### [TASK GOAL]
Using the IRC channel log, explain in one to three sentences why, according to muurkha, it matters whether the resulting system is usable.

### [EXCERPT TO READ]
---*---

IRC channel logs

2022-03-08.log

back to list of logs

<muurkha>usually filesystems have to worry a lot about disk sequencing, consistency on power outages, consistency of the buffer cache, fragmentation vs. block allocation efficiency, that kind of thing. those problems mostly go away if you can get away with just writing the entire consistent filesystem image to disk when someone says `sync`
<oriansj>muurkha: we also can dictate no power outages; do no buffering, ignore fragmentation and just stick to 4K blocks
<muurkha>yeah
<oriansj>performance doesn't matter nor do we have to be efficient in any regard than simplicity
<muurkha>well, if the resulting system isn't usable, people won't use it to look at the source
<muurkha>so you're back to trusting mainstream Linux or whatever to not lie to you about what the source says
<muurkha>but that's still a lot better than where we are now
<oriansj>well nothing will be there to stop us from building a better version in the M2-Planet C subset and just switch to that too
<oriansj>also I am planning on using BootOS (possibly with some tweaks) and manually making a GFK file system by hand and a couple boot sector programs for manually writing the pieces onto the disk
<oriansj>but first things first, I need to solve this kernel problem and shrink the TCB more and into a form that I can then snuff out
<muurkha>Green Fluorescent Knowledge?

---*---

### [DATA BLOCK]
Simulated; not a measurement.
{"material": "amorphous SiO₂/largely crystalline HfO₂ with an oxide layer of 75% Al and 25% B", "family": "dipole layers between amorphous silica and largely crystalline hafnia", "design": {"dopant": "Al", "codopant": "B", "share": 25}, "added_cations_1e14_per_cm2": {"Al": 5.44, "B": 1.81}, "method": "Learned potentials made this structure. NEP89 quenched the two films, and PET-MAD relaxed them, and then, with every mass set to 25 u, melted the middle of the stack at 5000 K, held it at 3200 K for 4.5 ps, cooled it to 1400 K in 9 ps and then to 100 K, and relaxed it. r²SCAN in our DFT code at 500 eV (PAW, Γ point, dipole correction) then relaxed it for up to 12 steps, towards 0.12 eV/Å. Atoms tagged 0 stayed where the potentials put them, and those tagged 2 moved as one body. The undoped stacks' and crystalline oxides' values were calculated beforehand in our DFT code, with the same PAW files. A threshold shift is the vacuum step of a blank, which is the same stack with a layer of HfO₂, less this stack's.", "check_against_measurements": {"summary": "This method missed its check against measured shifts twice. At first, against the stack with no layer, only three of La, Al, Y, Mg and Sc had the right sign, where four were asked. The blank was brought in after that, and Ti, Ta, Sr and three lanthanides were tried, the last with Y standing in for them in the melt. Differences between layers were then 0.32 V off (root mean square), where 0.25 was allowed and predicting no change gives 0.44. Against the blank, ten of the 11 shifts were too negative, and two of the three measured as positive weren't reproduced. The most negative shift was about twice the largest reported for it, and for the four new elements with negative measured shifts, differences were no better than predicting none. So the check supports a large change's direction, and not its size. Most measured doses are unknown, and two values are inferred from abstracts. The other elements, and the gap, thickness and energy, are unchecked.", "properties": {"threshold shift": {"bar": "missed, with differences between layers 0.32 V off, where 0.25 was allowed and predicting no change gives 0.44, and two of three measured positive shifts not reproduced", "least_change_taken_as_resolved": "0.75 V"}}}, "limits": "There is no silicon channel, gate metal or fixed charge, and the layer was put at the interface by hand. The potentials have no explicit long-range electrostatics. PET-MAD's energies favour large dipoles more than r²SCAN's do, so it probably exaggerates differences between layers. The slab's free faces can set its gap. The melt's height is fixed by an assumed volume for each oxide, which the added thickness mostly repeats.", "zero_of_the_shifts": "The blank only adds HfO₂ to HfO₂, which should shift nothing, yet its vacuum step lies 0.26 ± 0.05 V from that of the stack with no layer, for an unknown cause. So the zero of these shifts is unsure by about that much, and those from the blank were mostly more negative than the measured ones.", "cells": 128, "threshold_shift_V": {"mean": 0.13, "standard_error": 0.077}, "added_thickness_angstrom": {"mean": 1.997, "standard_error": 0.023}, "slab_gap_r2SCAN_plus_HSE06_opening_eV": {"mean": 4.985, "standard_error": 0.042}, "energy_per_cation_from_crystalline_oxide_eV": {"mean": 0.375, "standard_error": 0.034}, "single_cells_shifts_V": [-0.35, -0.71, -0.52, 0.53, -1.66, -0.06, 1.07, 0.46, -0.68, 0.35, -0.18, -0.44, 0.7, -0.49, 0.85, 1.09, -1.16, 0.22, -0.04, 1.44, -0.22, 0.31, 0.65, -0.27, -0.8, 0.64, 0.48, 0.86, -0.64, -0.11, 1.11, -1.49, 0.12, 0.88, -0.44, 0.29, 0.18, 0.4, 0.58, 0.54, -0.73, 1.13, 0.2, -1.51, -1.42, -0.52, 0.6, 1.18, -0.29, 1.31, 1.08, 1.41, 1.01, 0.49, 0.45, -0.19, 0.61, 0.92, -0.41, 0.44, 0.34, -0.91, 0.82, -0.42, 0.15, -1.32, -0.09, -0.23, 1.07, 0.39, -0.31, 2.62, 1.54, 0.78, -0.04, 0.36, -0.15, 2.08, -0.89, 0.4, 0.17, -0.9, -0.67, 0.78, 0.58, -0.59, 0.33, 0.53, -0.87, -0.05, 1.17, -3.14, -0.21, 0.02, 0.18, 0.35, -0.23, 0.57, -0.09, -0.83, 0.63, 0.35, -0.63, -2.33, 0.24, -0.79, 0.22, 0.71, 0.51, -0.43, 0.3, -1.44, 1.2, -0.4, 1.97, 0.46, -0.56, 0.45, -0.83, 0.47, 1.54, -0.08, 1.51, -1.21, 0.69, -0.34, 1.39, 0.46], "report": "Means over 128 cells, each ± its standard error. Learned potentials melted, quenched and relaxed them, and r²SCAN relaxed their middles further.\nThreshold shift from the blank: +0.13 ± 0.08 V. Single cells scatter by 0.88 V, with quartiles of −0.42, +0.23 and +0.63 V.\nThat is a dipole of +0.05 ± 0.03 D for each added cation, counted positive where the hafnia's side is positive.\nFrom the stack with no layer, the shift would be +0.39 ± 0.08 V. The check against measurements didn't settle which zero is better.\nFormal ionic charges on the same atoms, with no electronic screening, would give +0.25 ± 0.27 V from the blank.\nIn 4 of the cells, HSE06 at fixed atoms moves the shift by −0.00 ± 0.01 V. That isn't included.\nMeasured with Al alone, in other stacks: +40 mV for each 10¹⁴/cm² (Suarez-Segovia et al., IEEE Electron Device Letters), and +0.12 V for 0.56 nm of its oxide (Zheng et al., IEEE Transactions on Electron Devices, 2022).\nNo measured shift was compared for B.\nAl: effective coordination number 4.1, with Al–O bonds of 1.79 Å. Of its oxygens, 35% also bind Si and 60% Hf. Its depths have a standard deviation of 1.8 Å.\nB: effective coordination number 3.0, with B–O bonds of 1.38 Å. Of its oxygens, 23% also bind Si and 56% Hf. Its depths have a standard deviation of 1.7 Å.\nAgainst the stack with no layer, Si–O–Si bridges change by −1.6 ± 0.2 a cell, and oxygens on just one Si by +3.2 ± 0.4. Against the blank, whose HfO₂ itself opens about two bridges, they change by +0.5 ± 0.2 and −0.9 ± 0.4.\nThickness added to the stack with no layer: +2.00 ± 0.02 Å. The melt was held 1.96 Å taller, by an assumed 27.0 Å³ for each added cation with its oxygen, so this thickness mostly repeats an input.\nGap of the whole slab: 4.98 ± 0.04 eV, against 5.09 in the blank. It is r²SCAN's mean of 3.92 eV, plus the 1.06 eV that HSE06 adds in 4 of the cells.\nIn r²SCAN the highest filled state lies 95% on O, with 25% in the two unmelted outer layers. In r²SCAN the lowest empty state lies 55% on Hf, 42% on O, with 66% in the two unmelted outer layers. A state's shares are as our DFT code divides it among the atoms, and another division would give other shares.\nEnergy to take in a cation from Al₂O₃ (space group 167, relaxed in r²SCAN in VASP) and B₂O₃ (space group 152, relaxed in r²SCAN in VASP): +0.38 ± 0.03 eV. It includes what the fast quench leaves in the glass.\nr²SCAN's root mean square force on the melted atoms was 0.19 eV/Å before it relaxed them. The largest force left in a cell has a median of 0.10 eV/Å, and is at most 1.49.", "run_times": ["melt and quench of 2 cells with the learned potential PET-MAD, 64 runs (164 atoms): 2,180 to 7,327 s each on 4 vCPUs (AMD EPYC, Intel Xeon).", "r²SCAN relaxation in our DFT code, 128 runs (164 atoms): 112 to 1,046 s each on 16 vCPUs (AMD EPYC, Intel Xeon).", "HSE06 single point in our DFT code, 4 runs (164 atoms): 366 to 703 s each on 16 vCPUs (AMD EPYC)."]}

---*---

### [ANSWER]
If the resulting system isn't usable, people won't use it to look at the source. That leads back to trusting mainstream Linux or whatever not to lie about what the source says.